- Task objective
Look through the material below and copy exactly the lines from the line with "According to DFT (r2SCAN), Sn₃In₂Sr" to the line with "At the DFT (r2SCAN) level, CrNi6Rh", those two lines included.

- Exercise data
== == ==

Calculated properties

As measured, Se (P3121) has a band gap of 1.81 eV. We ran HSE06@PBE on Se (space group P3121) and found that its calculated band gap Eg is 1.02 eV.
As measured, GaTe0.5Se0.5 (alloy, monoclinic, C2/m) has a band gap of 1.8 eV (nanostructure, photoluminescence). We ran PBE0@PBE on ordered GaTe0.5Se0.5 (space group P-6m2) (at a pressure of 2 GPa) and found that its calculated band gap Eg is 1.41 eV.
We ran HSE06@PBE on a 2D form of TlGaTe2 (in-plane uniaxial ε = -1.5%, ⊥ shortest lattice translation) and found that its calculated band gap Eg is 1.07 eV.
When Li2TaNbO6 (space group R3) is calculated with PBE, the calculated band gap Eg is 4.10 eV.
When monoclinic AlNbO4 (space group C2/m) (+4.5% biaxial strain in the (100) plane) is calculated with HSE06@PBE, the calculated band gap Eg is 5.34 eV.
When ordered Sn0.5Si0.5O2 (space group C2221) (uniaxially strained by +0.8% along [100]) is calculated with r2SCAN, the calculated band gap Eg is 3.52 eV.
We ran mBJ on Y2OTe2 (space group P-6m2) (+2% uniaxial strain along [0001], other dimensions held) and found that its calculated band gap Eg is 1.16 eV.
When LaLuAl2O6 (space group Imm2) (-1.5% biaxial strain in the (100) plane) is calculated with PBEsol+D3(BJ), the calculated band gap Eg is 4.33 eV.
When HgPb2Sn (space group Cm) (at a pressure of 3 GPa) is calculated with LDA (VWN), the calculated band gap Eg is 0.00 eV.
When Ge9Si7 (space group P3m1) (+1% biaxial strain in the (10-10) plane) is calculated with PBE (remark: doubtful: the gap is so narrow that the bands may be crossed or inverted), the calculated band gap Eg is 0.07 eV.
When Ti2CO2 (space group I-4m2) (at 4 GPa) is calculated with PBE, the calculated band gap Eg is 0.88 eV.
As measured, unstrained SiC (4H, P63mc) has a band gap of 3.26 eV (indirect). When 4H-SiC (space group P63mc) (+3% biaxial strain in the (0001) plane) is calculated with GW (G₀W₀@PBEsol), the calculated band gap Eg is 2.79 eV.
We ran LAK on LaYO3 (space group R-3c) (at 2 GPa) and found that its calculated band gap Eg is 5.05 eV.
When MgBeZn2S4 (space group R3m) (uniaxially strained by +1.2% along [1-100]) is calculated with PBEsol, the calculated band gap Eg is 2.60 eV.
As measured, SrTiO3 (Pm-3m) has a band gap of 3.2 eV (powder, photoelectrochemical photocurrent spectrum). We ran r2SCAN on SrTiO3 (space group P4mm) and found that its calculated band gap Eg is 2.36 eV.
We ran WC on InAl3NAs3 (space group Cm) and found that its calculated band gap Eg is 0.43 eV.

== == ==

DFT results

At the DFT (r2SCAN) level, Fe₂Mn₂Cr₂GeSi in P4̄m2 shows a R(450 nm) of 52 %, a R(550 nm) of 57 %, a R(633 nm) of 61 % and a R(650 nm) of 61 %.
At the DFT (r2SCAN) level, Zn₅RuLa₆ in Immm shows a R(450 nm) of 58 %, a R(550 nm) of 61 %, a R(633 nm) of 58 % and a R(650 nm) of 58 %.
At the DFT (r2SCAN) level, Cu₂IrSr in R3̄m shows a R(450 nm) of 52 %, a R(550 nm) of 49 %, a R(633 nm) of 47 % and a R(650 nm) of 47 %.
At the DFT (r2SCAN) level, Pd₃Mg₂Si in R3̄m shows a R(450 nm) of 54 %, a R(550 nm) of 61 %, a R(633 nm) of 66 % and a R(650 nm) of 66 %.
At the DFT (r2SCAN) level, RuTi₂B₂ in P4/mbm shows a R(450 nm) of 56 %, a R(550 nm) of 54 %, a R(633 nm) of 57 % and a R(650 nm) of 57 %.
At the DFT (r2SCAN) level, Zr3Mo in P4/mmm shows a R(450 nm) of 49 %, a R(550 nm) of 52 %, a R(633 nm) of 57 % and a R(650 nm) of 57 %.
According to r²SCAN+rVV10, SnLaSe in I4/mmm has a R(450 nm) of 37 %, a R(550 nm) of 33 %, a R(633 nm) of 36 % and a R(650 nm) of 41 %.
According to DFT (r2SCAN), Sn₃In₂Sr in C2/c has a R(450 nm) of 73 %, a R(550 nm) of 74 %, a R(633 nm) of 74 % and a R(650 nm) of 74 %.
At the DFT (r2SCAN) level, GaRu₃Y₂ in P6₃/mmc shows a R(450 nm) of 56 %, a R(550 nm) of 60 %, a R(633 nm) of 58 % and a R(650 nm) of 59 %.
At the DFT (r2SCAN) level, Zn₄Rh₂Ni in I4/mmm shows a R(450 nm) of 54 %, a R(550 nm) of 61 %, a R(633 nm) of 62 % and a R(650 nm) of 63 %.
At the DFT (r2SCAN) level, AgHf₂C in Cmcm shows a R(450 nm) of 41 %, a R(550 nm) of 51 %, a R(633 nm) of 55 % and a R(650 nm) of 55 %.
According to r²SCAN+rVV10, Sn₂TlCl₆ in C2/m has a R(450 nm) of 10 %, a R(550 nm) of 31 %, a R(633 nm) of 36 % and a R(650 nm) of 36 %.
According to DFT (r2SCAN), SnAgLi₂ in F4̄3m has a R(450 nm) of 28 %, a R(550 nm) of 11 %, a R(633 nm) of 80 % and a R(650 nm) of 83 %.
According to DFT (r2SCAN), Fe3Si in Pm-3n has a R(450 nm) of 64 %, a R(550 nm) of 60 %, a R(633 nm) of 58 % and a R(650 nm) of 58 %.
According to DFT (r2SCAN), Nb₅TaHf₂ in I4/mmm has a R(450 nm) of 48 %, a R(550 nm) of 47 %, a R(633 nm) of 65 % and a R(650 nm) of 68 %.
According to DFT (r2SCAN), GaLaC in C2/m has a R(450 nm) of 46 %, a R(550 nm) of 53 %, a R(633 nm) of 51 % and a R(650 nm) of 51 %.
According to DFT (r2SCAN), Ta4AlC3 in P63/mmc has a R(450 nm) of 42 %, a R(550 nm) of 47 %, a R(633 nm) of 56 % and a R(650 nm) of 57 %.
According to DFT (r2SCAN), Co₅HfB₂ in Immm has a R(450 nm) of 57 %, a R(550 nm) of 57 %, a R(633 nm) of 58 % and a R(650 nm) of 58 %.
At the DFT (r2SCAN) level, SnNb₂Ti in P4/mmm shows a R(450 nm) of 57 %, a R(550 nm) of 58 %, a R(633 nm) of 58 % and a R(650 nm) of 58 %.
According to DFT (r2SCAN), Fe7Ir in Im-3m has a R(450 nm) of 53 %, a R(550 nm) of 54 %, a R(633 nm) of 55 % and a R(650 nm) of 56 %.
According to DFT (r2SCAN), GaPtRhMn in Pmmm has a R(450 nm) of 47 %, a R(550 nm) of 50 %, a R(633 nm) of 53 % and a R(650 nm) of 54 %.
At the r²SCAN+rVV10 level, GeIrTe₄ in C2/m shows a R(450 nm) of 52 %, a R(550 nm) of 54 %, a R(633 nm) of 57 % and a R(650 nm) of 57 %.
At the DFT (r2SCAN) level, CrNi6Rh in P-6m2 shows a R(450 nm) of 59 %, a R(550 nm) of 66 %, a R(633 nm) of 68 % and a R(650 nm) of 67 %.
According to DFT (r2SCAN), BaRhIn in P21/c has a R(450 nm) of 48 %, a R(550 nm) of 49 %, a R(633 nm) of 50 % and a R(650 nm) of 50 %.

== == ==

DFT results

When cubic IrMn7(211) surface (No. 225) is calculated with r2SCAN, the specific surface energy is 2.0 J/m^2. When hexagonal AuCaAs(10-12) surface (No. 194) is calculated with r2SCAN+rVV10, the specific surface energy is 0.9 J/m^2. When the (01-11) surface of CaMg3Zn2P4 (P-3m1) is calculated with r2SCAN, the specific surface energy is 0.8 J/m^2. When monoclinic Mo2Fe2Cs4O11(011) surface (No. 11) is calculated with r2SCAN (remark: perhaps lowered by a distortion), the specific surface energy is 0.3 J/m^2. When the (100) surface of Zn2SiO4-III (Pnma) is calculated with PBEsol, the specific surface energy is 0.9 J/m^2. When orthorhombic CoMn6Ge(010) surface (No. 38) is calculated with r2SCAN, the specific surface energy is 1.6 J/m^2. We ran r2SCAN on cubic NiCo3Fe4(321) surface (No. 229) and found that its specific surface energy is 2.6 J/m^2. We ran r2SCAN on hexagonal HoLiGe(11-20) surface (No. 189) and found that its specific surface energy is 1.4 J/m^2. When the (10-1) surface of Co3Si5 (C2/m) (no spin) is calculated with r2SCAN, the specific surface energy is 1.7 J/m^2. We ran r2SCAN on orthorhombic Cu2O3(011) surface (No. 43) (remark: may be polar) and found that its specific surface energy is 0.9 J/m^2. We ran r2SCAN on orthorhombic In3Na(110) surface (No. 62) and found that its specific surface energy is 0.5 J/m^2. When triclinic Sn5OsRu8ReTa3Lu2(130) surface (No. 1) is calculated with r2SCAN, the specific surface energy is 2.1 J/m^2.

== == ==

- Solution to this task
According to DFT (r2SCAN), Sn₃In₂Sr in C2/c has a R(450 nm) of 73 %, a R(550 nm) of 74 %, a R(633 nm) of 74 % and a R(650 nm) of 74 %.
At the DFT (r2SCAN) level, GaRu₃Y₂ in P6₃/mmc shows a R(450 nm) of 56 %, a R(550 nm) of 60 %, a R(633 nm) of 58 % and a R(650 nm) of 59 %.
At the DFT (r2SCAN) level, Zn₄Rh₂Ni in I4/mmm shows a R(450 nm) of 54 %, a R(550 nm) of 61 %, a R(633 nm) of 62 % and a R(650 nm) of 63 %.
At the DFT (r2SCAN) level, AgHf₂C in Cmcm shows a R(450 nm) of 41 %, a R(550 nm) of 51 %, a R(633 nm) of 55 % and a R(650 nm) of 55 %.
According to r²SCAN+rVV10, Sn₂TlCl₆ in C2/m has a R(450 nm) of 10 %, a R(550 nm) of 31 %, a R(633 nm) of 36 % and a R(650 nm) of 36 %.
According to DFT (r2SCAN), SnAgLi₂ in F4̄3m has a R(450 nm) of 28 %, a R(550 nm) of 11 %, a R(633 nm) of 80 % and a R(650 nm) of 83 %.
According to DFT (r2SCAN), Fe3Si in Pm-3n has a R(450 nm) of 64 %, a R(550 nm) of 60 %, a R(633 nm) of 58 % and a R(650 nm) of 58 %.
According to DFT (r2SCAN), Nb₅TaHf₂ in I4/mmm has a R(450 nm) of 48 %, a R(550 nm) of 47 %, a R(633 nm) of 65 % and a R(650 nm) of 68 %.
According to DFT (r2SCAN), GaLaC in C2/m has a R(450 nm) of 46 %, a R(550 nm) of 53 %, a R(633 nm) of 51 % and a R(650 nm) of 51 %.
According to DFT (r2SCAN), Ta4AlC3 in P63/mmc has a R(450 nm) of 42 %, a R(550 nm) of 47 %, a R(633 nm) of 56 % and a R(650 nm) of 57 %.
According to DFT (r2SCAN), Co₅HfB₂ in Immm has a R(450 nm) of 57 %, a R(550 nm) of 57 %, a R(633 nm) of 58 % and a R(650 nm) of 58 %.
At the DFT (r2SCAN) level, SnNb₂Ti in P4/mmm shows a R(450 nm) of 57 %, a R(550 nm) of 58 %, a R(633 nm) of 58 % and a R(650 nm) of 58 %.
According to DFT (r2SCAN), Fe7Ir in Im-3m has a R(450 nm) of 53 %, a R(550 nm) of 54 %, a R(633 nm) of 55 % and a R(650 nm) of 56 %.
According to DFT (r2SCAN), GaPtRhMn in Pmmm has a R(450 nm) of 47 %, a R(550 nm) of 50 %, a R(633 nm) of 53 % and a R(650 nm) of 54 %.
At the r²SCAN+rVV10 level, GeIrTe₄ in C2/m shows a R(450 nm) of 52 %, a R(550 nm) of 54 %, a R(633 nm) of 57 % and a R(650 nm) of 57 %.
At the DFT (r2SCAN) level, CrNi6Rh in P-6m2 shows a R(450 nm) of 59 %, a R(550 nm) of 66 %, a R(633 nm) of 68 % and a R(650 nm) of 67 %.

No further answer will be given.